**WHAT NEEDS TO BE DONE:** In one to three sentences, explain why Poetic Justice uses creative writing with incarcerated women in Oklahoma, according to the text about the Activists in Residence.

The Activist in Residence for Spring 2023 was Stevie Johnson.. Dr. View is the founder and executive producer of Fire in Little Africa, a multimedia hip hop project that consisted of four components: a 21-track hip hop album which was signed to Motown Records, an award-winning documentary, podcast and curriculum inspired by Black Wall Street, and the 100-year acknowledgment of the 1921 Tulsa Race Massacre. The project, featuring 60 artists from the state of Oklahoma, was released in May 2021 and accumulated over 7 million streams across all digital streaming platforms. 

In addition, Dr. View is the 2023 Nasir Jones Hip Hop Fellow at Harvard University, which is named after iconic hip hop legend and artist, Nas. The Nasir Jones Fellowship program funds scholars and artists who demonstrate exceptional scholarship and creativity in the arts in connection with hip hop, seeking projects that represent individual creative and/or intellectually rigorous contributions to hip hop and its discourse through personal projects. 

Fall 2018

The Activist in Residence for Fall 2018 was Ellen Stackable. Ellen is the Executive Director and co-founder of the organization Poetic Justice, which focuses on giving a voice to women who are incarcerated in Oklahoma. The organization uses creative writing as a means of reinstating identity and has reached close to 2,000 women thus far. In 2015, she was one of ten women awarded the Women of the Year Pinnacle Award and was named a CNN Hero in 2018.

Spring 2018

The Activist in Residence for Spring 2018 was Ebony Noelle Golden. Golden hails from Houston, but has spent the last decade in New York. A poet, dancer, choreographer, and perfromance artist, Golden is the founder of Betty's Daughter Arts Collaborative, a group of artists who come together to create impactful performance pieces. The group performs in Harlem and the Bronx, both of which Golden has called home during her residency in New York.

**DATASET SECTION:**
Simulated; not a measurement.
{"material": "amorphous Si₀.₉B₀.₁O₀.₄₃N₁.₀₁ on 4H-SiC", "family": "amorphous insulators on GaN and silicon carbide", "design": {"channel": "4H-SiC", "host": "Si", "guest": "B", "share": 0.1, "nitrogen": 0.7}, "what": "one periodic stack of amorphous Si₀.₉B₀.₁O₀.₄₃N₁.₀₁ and 4H-SiC(0001), with two interfaces", "formula": "B5C120H24N57O24Si165", "method": "Quenched from the melt with the learned potential PET-MAD, and partly relaxed in r²SCAN with the channel's inner planes held. The barriers use this stack's line-up, HSE06 edges for the channel, and dielectric-dependent PBE0 edges for the vibrating glass. The channel is two mirrored halves, whose backs are capped with hydrogen and face each other across a gap.", "check_against_measurements": {"summary": "Barriers for holes were compared with 18 photoemission values from three groups, mostly of simple oxides on GaN. A change of insulator within one group's values was 0.63 eV off, against 1.03 eV for predicting no change, but among the metal oxides alone it was hardly better than predicting no change. Barriers for electrons failed the same check (1.6 eV off, no better than no change), and oxynitrides, the interface's own dipole and the other properties are unchecked.", "properties": {"barrier for holes": {"bar": "missed, with an error in a change of 0.63 eV, where 0.5 was allowed and predicting no change gives 1.03", "least_change_taken_as_resolved": "0.65 eV"}}, "failed": {"barrier for electrons": "an error in a change of 1.63 eV, against a bar of 0.50 and 1.60 for predicting no change"}}, "known_limit": "Against 12 measured cases on GaN and SiC, ten of this method's conduction edges were within about 0.8 eV, as often high as low. MgO's was about 3 eV too low, and that of an oxide of Al and Ti 1.5 eV too high. So a change in the barrier for electrons between insulators was no better than predicting none.", "caveats": ["By our own rule, a cell is partly crystallised if its cations' strongest Bragg peak is over half a perfect crystal's. Glassy ones have 0.15 to 0.4 of it, and some lie between.", "The hybrid's gaps of these glasses can miss those of real films by about 2 eV either way. Silica's is 9.9 eV against a measured 8.9 (Afanas'ev and Stesmans, 2000), and MgO's barriers on GaN are 2.3 eV for holes and 0.1 for electrons, against a measured 1.2 and 2.8 (Supardan and colleagues, 2019)."], "quench_ps": 13.8, "partly_crystallised": false, "strongest_bragg_peak_of_the_cations": 0.179, "barriers_ev": {"electrons": 1.815, "holes": 0.883}, "r2scan_gap_at_one_k_point_ev": 1.99, "largest_force_left_ev_angstrom": 0.119, "structure_from_learned_potential": {"lattice_angstrom": [[9.228, 5.328, 0.0], [-9.228, 5.328, 0.0], [0.0, 0.0, 46.434]], "sites_fractional": [["Si", 0.9786, 0.4931, 0.5922], ["Si", 0.1679, 0.8368, 0.588], ["Si", 0.0017, 0.0061, 0.5915], ["Si", 0.1668, 0.335, 0.5886], ["Si", 0.3066, 0.6558, 0.5926], ["Si", 0.3266, 0.1634, 0.5869], ["Si", 0.495, 0.4999, 0.5908], ["Si", 0.659, 0.8313, 0.5903], ["Si", 0.4938, 0.0016, 0.5905], ["Si", 0.6527, 0.3276, 0.5911], ["Si", 0.8317, 0.6692, 0.5887], ["Si", 0.8304, 0.1634, 0.5916], ["C", 0.1501, 0.6612, 0.5762], ["C", 0.3324, 0.0007, 0.5742], ["C", 0.1617, 0.167, 0.5749], ["C", 0.3316, 0.5052, 0.5771], ["C", 0.4875, 0.8286, 0.5797], ["C", 0.4931, 0.3345, 0.5764], ["C", 0.6612, 0.6658, 0.5768], ["C", 0.8293, 0.9971, 0.5777], ["C", 0.6639, 0.1657, 0.5774], ["C", 0.8196, 0.4959, 0.5762], ["C", 0.9997, 0.8382, 0.5771], ["C", 0.9952, 0.3339, 0.5781], ["Si", 0.1634, 0.6649, 0.536], ["Si", 0.3336, 0.0, 0.5348], ["Si", 0.1654, 0.1663, 0.5352], ["Si", 0.3338, 0.5018, 0.5361], ["Si", 0.4971, 0.8321, 0.537], ["Si", 0.4997, 0.3346, 0.5357], ["Si", 0.6653, 0.6658, 0.5359], ["Si", 0.833, 0.9996, 0.5364], ["Si", 0.6666, 0.1667, 0.5364], ["Si", 0.831, 0.4989, 0.5359], ["Si", 0.0002, 0.8347, 0.536], ["Si", 0.9987, 0.3338, 0.5366], ["C", 0.1667, 0.5, 0.5225], ["C", 0.3333, 0.8333, 0.5225], ["C", 0.1667, 1.0, 0.5225], ["C", 0.3333, 0.3333, 0.5225], ["C", 0.5, 0.6667, 0.5225], ["C", 0.5, 0.1667, 0.5225], ["C", 0.6667, 0.5, 0.5225], ["C", 0.8333, 0.8333, 0.5225], ["C", 0.6667, 1.0, 0.5225], ["C", 0.8333, 0.3333, 0.5225], ["C", 0.0, 0.6667, 0.5225], ["C", 0.0, 0.1667, 0.5225], ["Si", 0.1667, 0.5, 0.4817], ["Si", 0.3333, 0.8333, 0.4817], ["Si", 0.1667, 1.0, 0.4817], ["Si", 0.3333, 0.3333, 0.4817], ["Si", 0.5, 0.6667, 0.4817], ["Si", 0.5, 0.1667, 0.4817], ["Si", 0.6667, 0.5, 0.4817], ["Si", 0.8333, 0.8333, 0.4817], ["Si", 0.6667, 1.0, 0.4817], ["Si", 0.8333, 0.3333, 0.4817], ["Si", 0.0, 0.6667, 0.4817], ["Si", 0.0, 0.1667, 0.4817], ["C", 0.1667, 0.6667, 0.4681], ["C", 0.3333, 0.0, 0.4681], ["C", 0.1667, 0.1667, 0.4681], ["C", 0.3333, 0.5, 0.4681], ["C", 0.5, 0.8333, 0.4681], ["C", 0.5, 0.3333, 0.4681], ["C", 0.6667, 0.6667, 0.4681], ["C", 0.8333, 0.0, 0.4681], ["C", 0.6667, 0.1667, 0.4681], ["C", 0.8333, 0.5, 0.4681], ["C", 0.0, 0.8333, 0.4681], ["C", 0.0, 0.3333, 0.4681], ["Si", 0.1667, 0.6667, 0.4275], ["Si", 0.3333, 0.0, 0.4275], ["Si", 0.1667, 0.1667, 0.4275], ["Si", 0.3333, 0.5, 0.4275], ["Si", 0.5, 0.8333, 0.4275], ["Si", 0.5, 0.3333, 0.4275], ["Si", 0.6667, 0.6667, 0.4275], ["Si", 0.8333, 0.0, 0.4275], ["Si", 0.6667, 0.1667, 0.4275], ["Si", 0.8333, 0.5, 0.4275], ["Si", 0.0, 0.8333, 0.4275], ["Si", 0.0, 0.3333, 0.4275], ["C", 1.0, 0.5, 0.4141], ["C", 0.1667, 0.8333, 0.4141], ["C", 0.0, 0.0, 0.4141], ["C", 0.1667, 0.3333, 0.4141], ["C", 0.3333, 0.6667, 0.4141], ["C", 0.3333, 0.1667, 0.4141], ["C", 0.5, 0.5, 0.4141], ["C", 0.6667, 0.8333, 0.4141], ["C", 0.5, 1.0, 0.4141], ["C", 0.6667, 0.3333, 0.4141], ["C", 0.8333, 0.6667, 0.4141], ["C", 0.8333, 0.1667, 0.4141], ["Si", 1.0, 0.5, 0.3733], ["Si", 0.1667, 0.8333, 0.3733], ["Si", 0.0, 0.0, 0.3733], ["Si", 0.1667, 0.3333, 0.3733], ["Si", 0.3333, 0.6667, 0.3733], ["Si", 0.3333, 0.1667, 0.3733], ["Si", 0.5, 0.5, 0.3733], ["Si", 0.6667, 0.8333, 0.3733], ["Si", 0.5, 1.0, 0.3733], ["Si", 0.6667, 0.3333, 0.3733], ["Si", 0.8333, 0.6667, 0.3733], ["Si", 0.8333, 0.1667, 0.3733], ["C", 0.1667, 0.6667, 0.3597], ["C", 0.3333, 0.0, 0.3597], ["C", 0.1667, 0.1667, 0.3597], ["C", 0.3333, 0.5, 0.3597], ["C", 0.5, 0.8333, 0.3597], ["C", 0.5, 0.3333, 0.3597], ["C", 0.6667, 0.6667, 0.3597], ["C", 0.8333, 0.0, 0.3597], ["C", 0.6667, 0.1667, 0.3597], ["C", 0.8333, 0.5, 0.3597], ["C", 0.0, 0.8333, 0.3597], ["C", 0.0, 0.3333, 0.3597], ["H", 0.1667, 0.6667, 0.3366], ["H", 0.3333, 0.0, 0.3366], ["H", 0.1667, 0.1667, 0.3366], ["H", 0.3333, 0.5, 0.3366], ["H", 0.5, 0.8333, 0.3366], ["H", 0.5, 0.3333, 0.3366], ["H", 0.6667, 0.6667, 0.3366], ["H", 0.8333, 0.0, 0.3366], ["H", 0.6667, 0.1667, 0.3366], ["H", 0.8333, 0.5, 0.3366], ["H", 0.0, 0.8333, 0.3366], ["H", 0.0, 0.3333, 0.3366], ["Si", 0.0013, 0.5046, 0.9965], ["Si", 0.1709, 0.8326, 0.002], ["Si", 0.0173, 0.0083, 0.0014], ["Si", 0.1799, 0.3397, 0.0001], ["Si", 0.3346, 0.6628, 0.9971], ["Si", 0.3431, 0.1709, 0.0028], ["Si", 0.5142, 0.5031, 0.0002], ["Si", 0.6692, 0.8341, 0.0011], ["Si", 0.5013,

**EXPECTED OUTPUT:** Poetic Justice uses creative writing as a means of reinstating identity. The organization focuses on giving a voice to women who are incarcerated in Oklahoma.